* Text provided
-------------------------

Creates and returns a PEG pattern from a given parameter.

For a given parameter:
* literal string - Matches its specific text (case insensitively) in a
                   subject string.
* list - Must contain a single string which is treated as a character class,
         otherwise a ``ValueError`` will be raised.
         Matches any character in a subject string contained in this class.
* integer - Must be positive or a ``ValueError`` will be raised.
            Matches exactly that many characters in a subject string.
* function - The function will be passed the subject string and current
             index the PEG is at. If a non-negative integer is returned,
             that integer becomes the new index, indicating a match.

-------------------------

Answer these questions about the PEG pattern description above:
(a) How does a literal string match its text with regard to case?
(b) What must a list parameter contain?
(c) What two things are passed to a function parameter?

* Supplied information
-------------------------

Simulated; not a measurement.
{"capacitor": "A film of wurtzite Al₀.₇₅Sc₀.₂₅N (0001), 8 cation planes thick, at the polar bulk's lattice, between B-ended TiB₂(0001) electrodes", "model": "It's a periodic stack of one domain at 0 K, with coherent interfaces that start abrupt, though the search may move their outermost anions. One slab of the electrode joins the film's top to the next image's bottom, which shorts the capacitor. The cell's area is 35.9 Å², each plane has 4 of the film's cations, and the electrodes are strained onto it. The alloy is one ordered arrangement, with the same composition in every layer, and its rarer cations in zigzag chains of neighbours across the film, so its gap can differ from a random alloy's. Unless a change is named, the film starts stoichiometric, in whole bilayers. Polarisation is counted from the flat, layered form's, so it points to the metal-polar face.", "method": "Plane-wave PAW DFT in VASP 6.6.1 at 520 eV, with 4 irreducible k-points, Gaussian smearing of 0.15 eV and no spin. For each face the learned potential PET-MAD proposed structures, from a basin-hopping search of the registry and the outermost atoms' places, at one orientation of the electrode. Where it found several low ones, they were ranked by three DFT steps each, in a film of 6 cation planes whose middle was held as in the bulk. The whole stack's atoms and its third cell vector were then relaxed in r²SCAN+rVV10, with PET-MAD proposing the steps. Every other method is a single point on that structure. A barrier is the distance from the Fermi level to the film's band edge, extrapolated to its outermost cations along the straight line of the electrostatic potential at its middle's atoms, whose slope is the field. r²SCAN+rVV10's edges are those of a crystal that repeats the film's middle, on a Γ-centred mesh and without spin–orbit coupling. Each other method's edges are those, moved by its difference from r²SCAN+rVV10 in the bulk. r²SCAN+rVV10, PBEsol, LDA and RPBE, whose gaps are too small, are each self-consistent in the whole stack, as is TASK, whose gap is wider. The values with HSE06's edges keep r²SCAN+rVV10's potential and Fermi level in the stack. The polarisation is the Berry phase of the crystal that repeats the middle, and the displacement field adds the electrons' response to the field, by PBEsol's optical permittivity. A layer's offset is null where it lacks a fifth or more of the bulk's anions. A contact is a pair within 1.2 times the sum of its covalent radii, and isn't a bond where anions lie between two metals.", "known_errors": "These ideal interfaces miss our marks against measured ones, which are rough, oxidised and full of defects. So far 46 barriers with HSE06's edges are a mean of 0.5 eV (22%) off, and their changes between electrodes 0.4 eV (92%), with 75% of signs right. In GaN the Fermi level always came out too near the valence band, by up to 1.2 eV. In our own tests, HSE06 in the whole stack differed from its edges alone by a mean of 0.14 eV, and by up to 0.5 (16%). An electrode twice as thick moved two stacks' barriers by up to 0.07 eV (3%), and Quantum ESPRESSO matched VASP's PBEsol barriers to a mean of 0.01 eV (under 1%). The barriers' changes on switching also miss our mark. So far seven are a mean of 0.6 eV (128%) from measured ones, which is worse than guessing no change. SrRuO₃'s screening length on BaTiO₃ is 2.1 and 3.4 times two measured ones. An electrode twice as thick moved two stacks' changes by 0.05 eV (14 and 21%). Faces of nearly the same energy can have very different barriers, and the search can miss a lower one. In 19 cases that were searched again, 17 ended within 0.04 J/m² and about 0.2 eV (11%) in their barriers. Two, on NbN and TaC, differed by 0.5 and 0.9 J/m², the first with a barrier 0.8 eV (24%) away. Between HfO₂, Hf₀.₅Zr₀.₅O₂ and ZrO₂ on one electrode, beyond the usual shift between those films, a fifth of the barriers differed by over 0.25 eV (13% of their mean), and the worst by 2 eV, which can reverse the change on switching. So such a difference may come from the face that was found, and not from the film or electrode.", "numerical_checks": "The relaxation took 4 DFT points, and left a largest force of 0.027 eV/Å. A single point with spin ended with no moment over 0.05 µB. A finer k-mesh moves PBEsol's barriers by up to 0.023 eV (0.6% of its gap), and the voltage across the film from 1.227 to 1.188 V (by 3%).", "doubts": ["The electrode is strained by up to 6.8%."], "the_film's_bulk": {"lattice": "stress-free", "atoms_in_its_cell": 16, "that_cell's_r²SCAN+rVV10_edges_A": [6.427, 6.459, 4.997], "angles_deg": [90.0, 90.0, 120.2], "gaps_eV": {"r²SCAN+rVV10": 4.12, "PBEsol": 3.58, "LDA": 3.53, "RPBE": 3.74, "TASK": 4.78, "HSE06": 5.05}, "the_polar_phase's_r²SCAN+rVV10_polarisation_across_the_film_uC_per_cm2": 117.3, "its_PBEsol_optical_permittivity": 5.38}, "the_electrodes": {"crystal": "AlB₂-type TiB₂", "face": "B-ended TiB₂(0001)", "r²SCAN+rVV10_bulk_a_b_c_A": [3.023, 3.023, 3.215], "principal_strains_to_fit_the_film_percent": [6.8, 6.1], "atomic_planes": 7, "atoms_in_its_first_plane": {"B": 8}}, "on_switching": {"about": "The downward state is the upward one inverted. Each polarity has its own lowest interfaces, so these include any change in their bonding or registry, which a real electrode may not follow. The effective screening length is ε₀ times the barrier's change over the displacement field's, and is negative where that bonding outweighs the imperfect screening. A thick film's change is scaled from the thin one's in proportion to the bulk's polarisation.", "either_electrode": {"electron_barrier_with_the_polarisation_pointing_away_less_towards_it_eV": {"r²SCAN+rVV10": -1.32, "PBEsol": -1.23, "LDA": -1.2, "RPBE": -1.24, "TASK": -1.44, "the_methods_agree_in_sign": "yes", "PBEsol_on_a_finer_k-mesh": -1.19}, "r²SCAN+rVV10_scaled_to_a_thick_film_eV": -1.23, "r²SCAN+rVV10_effective_screening_length_A": -0.046}}, "polarised_upwards": {"outcome": "It stays polar, with 105% of the bulk's polarisation across its middle.", "between_the_outermost_cation_planes_A": 17.64, "barriers_at_the_bottom_and_top_eV": {"HSE06's edges on r²SCAN+rVV10's line-up": {"for_electrons": [1.68, 3.0], "for_holes": [3.54, 2.22]}, "r²SCAN+rVV10": {"for_electrons": [1.34, 2.66], "for_holes": [2.95, 1.63]}, "PBEsol": {"for_electrons": [1.12, 2.34], "for_holes": [2.64, 1.41]}, "LDA": {"for_electrons": [1.08, 2.28], "for_holes": [2.62, 1.43]}, "RPBE": {"for_electrons": [1.23, 2.47], "for_holes": [2.68, 1.44]}, "TASK": {"for_electrons": [1.65, 3.09], "for_holes": [3.3, 1.87]}, "PBEsol_on_a_finer_k-mesh": {"for_electrons": [1.14, 2.33], "for_holes": [2.62, 1.43]}}, "upward_field_in_the_film_MV_per_cm": {"r²SCAN+rVV10": 7.5, "PBEsol": 7.0, "LDA": 6.8, "RPBE": 7.0, "TASK": 8.1}, "r²SCAN+rVV10_in_the_middle": {"upward_polarisation_of_its_structure_at_no_field_uC_per_cm2": 122.6, "upward_displacement_field_uC_per_cm2": 126.1, "strain_across_the_film_percent": 0.6}, "r²SCAN+rVV10_cation_planes_from_the_bottom": {"height_A": [0.0, 2.54, 5.06, 7.58, 10.09, 12.6, 15.11, 17.64], "cations'_offset_above_their_layer's_anions_A": [0.51, 0.59, 0.58, 0.58, 0.58, 0.58, 0.57, 0.6], "that_offset_in_the_bulk_A": [0.55, 0.55, 0.55, 0.55, 0.55, 0.55, 0.55, 0.55], "states_at_the_Fermi_level_per_eV_and_cation": [0.01, 0.00046, 4.4e-05, 1.1e-05, 3.7e-05, 0.00024, 0.0017, 0.014], "cations'_mean_Bader_charge_e": [2.26, 2.26, 2.26, 2.26, 2.26, 2.26, 2.26, 2.21]}, "r²SCAN+rVV10_interfaces": {"bottom": {"outermost_cations_to_the_electrode's_first_plane_A": 2.32, "that_plane's_buckling_A": 0.52, "outermost_non-metals'_heights_beyond_those_cations_A": {"N": [0.49, 0.49, 0.54, 0.54]}, "contacts_from_the_film_to_the_electrode": [{"pair": "N–B", "per_nm2": 11.1, "shortest_and_mean_A": [1.57, 1.58]}, {"pair": "Sc–B", "per_nm2": 16.7, "shortest_and_mean_A": [2.65, 2.8]}, {"pair": "Sc–Ti", "per_nm2": 2.8, "shortest_and_mean_A": [3.46, 3.46]}], "Bader_charge_of_the_electrode's_nearer_half_e_per_nm2": 5.27, "outermost_non-metals'_mean_Bader_charges_e": {"N": -2.21}, "search": "PET-MAD relaxed 192 structures, and DFT tried 3. In J/m² over the chosen one they had 0.00, 0.07, 0.00 in r²SCAN+rVV10, roughly, and 0.00, 0.04, 0.12 on PET-MAD."}, "top": {"outermost_cations_to_the_electrode's_first_plane_A": 2.3, "that_plane's_buckling_A": 0.11, "outermost_non-metals'_heights_beyond_those_cations_A": {"N": [-0.62, -0.62, -0.6, -0.53]}, "contacts_from_the_film_to_the_electrode": [{"pair": "Al–B", "per_nm2": 8.4, "shortest_and_mean_A": [2.27, 2.28]}, {"pair": "Sc–B", "per_nm2": 11.1, "shortest_and_mean_A": [2.4, 2.82]}], "Bader_charge_of_the_electrode's_nearer_half_e_per_nm2": -5.44, "outermost_non-metals'_mean_Bader_charges_e": {"N": -2.25}, "search": "PET-MAD relaxed 192 structures, and DFT tried 3. In J/m² over the chosen one they had 0.00, 0.39, 0.04 in r²SCAN+rVV10, roughly, and 0.00, 0.22, 0.27 on PET-MAD."}}, "r²SCAN+rVV10_structure": {"formula": "Sc8N32Al24B32Ti12", "cell_A": [[6.427, 0.0, 0.0], [-3.246, 5.584, 0.0], [-0.03, -0.007, 31.503]], "only_these_atoms_are_printed": "those from 0.7 Å inside the outermost cations' planes to 3.7 Å outside", "atoms_x_y_z_A": "B 3.20 1.87 -2.59; B 1.58 4.66 -2.55; B -0.01 1.87 -2.54; B -1.63 4.66 -2.54; B 4.79 0.96 -2.10; B 3.21 3.69 -2.10; B -0.02 3.73 -2.08; B 1.64 0.96 -2.07; N 4.67 1.03 -0.54; N 3.21 3.55 -0.54; N 1.75 1.02 -0.49; N -0.02 3.72 -0.49; Sc 3.17 5.58 -0.24; Al -0.01 5.58 0.08; Al 1.60 2.81 0.08; Al 4.80 2.79 0.09; N 0.08 5.52 17.01; N 1.59 2.92 17.01; N -1.62 2.79 17.03; N 3.09 5.53 17.10; Sc 1.62 0.94 17.62; Al -0.01 3.73 17.62; Al 4.82 0.92 17.65; Al 3.19 3.72 17.65; B -0.04 3.72 19.91; B 4.79 0.92 19.92; B 3.17 3.72 19.92; B 3.17 1.86 19.93; B -0.03 1.86 19.93; B -1.66 4.66 19.93; B 1.55 4.65 19.94; B 1.58 0.93 20.02"}}, "run_times": ["r²SCAN+rVV10 relaxation of the film's bulk crystal in VASP (16 atoms): 2,029 s on 32 vCPUs (AMD EPYC).", "r²SCAN+rVV10, PBEsol, LDA, RPBE, TASK band edges of the film's bulk crystal in VASP (16 atoms): 119 s on 32 vCPUs (AMD EPYC).", "HSE06 band edges of the film's bulk crystal in VASP (16 atoms): 1,373 s on 32 vCPUs (AMD EPYC).", "r²SCAN+rVV10 Berry phases and PBEsol optical permittivity of the film's bulk crystal in VASP (16 atoms): 1,141 s on 32 vCPUs (AMD EPYC).", "r²SCAN+rVV10 relaxation of an electrode's bulk crystal in VASP (3 atoms): 195 s on 16 vCPUs (AMD EPYC).", "search for an interface's structure with the learned potential PET-MAD, 2 runs (76 atoms): 219 to 454 s each on 32 vCPUs (AMD EPYC, Intel Xeon).", "first relaxation of a capacitor with the learned potential PET-MAD, 6 runs (92 to 108 atoms): 13 to 22 s each on 8 vCPUs (AMD EPYC).", "r²SCAN+rVV10 relaxation of a capacitor in VASP, with steps from PET-MAD, 6 runs (92 to 108 atoms): 540 to 1,404 s each on 32 vCPUs (AMD EPYC, Intel Xeon).", "r²SCAN+rVV10 single point of a capacitor in VASP, with Bader charges by critic2 (108 atoms): 639 s on 32 vCPUs (AMD EPYC).", "PBEsol, LDA, RPBE single points of a capacitor in VASP (108 atoms): 433 s on 32 vCPUs (AMD EPYC).", "PBEsol single point of a capacitor in VASP (108 atoms): 442 s on 32 vCPUs (Intel Xeon).", "r²SCAN+rVV10 single point of a capacitor with spin in VASP (108 atoms): 649 s on 32 vCPUs (AMD EPYC).", "TASK single point of a capacitor in VASP (108 atoms): 483 s on 32 vCPUs (AMD EPYC).", "r²SCAN+rVV10 band edges and Berry phase of a crystal that repeats the film's middle in VASP (16 atoms): 134 s on 32 vCPUs (AMD EPYC)."]}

-------------------------

* The answer
(a) Case insensitively.
(b) A single string, which is treated as a character class.
(c) The subject string and the current index the PEG is at.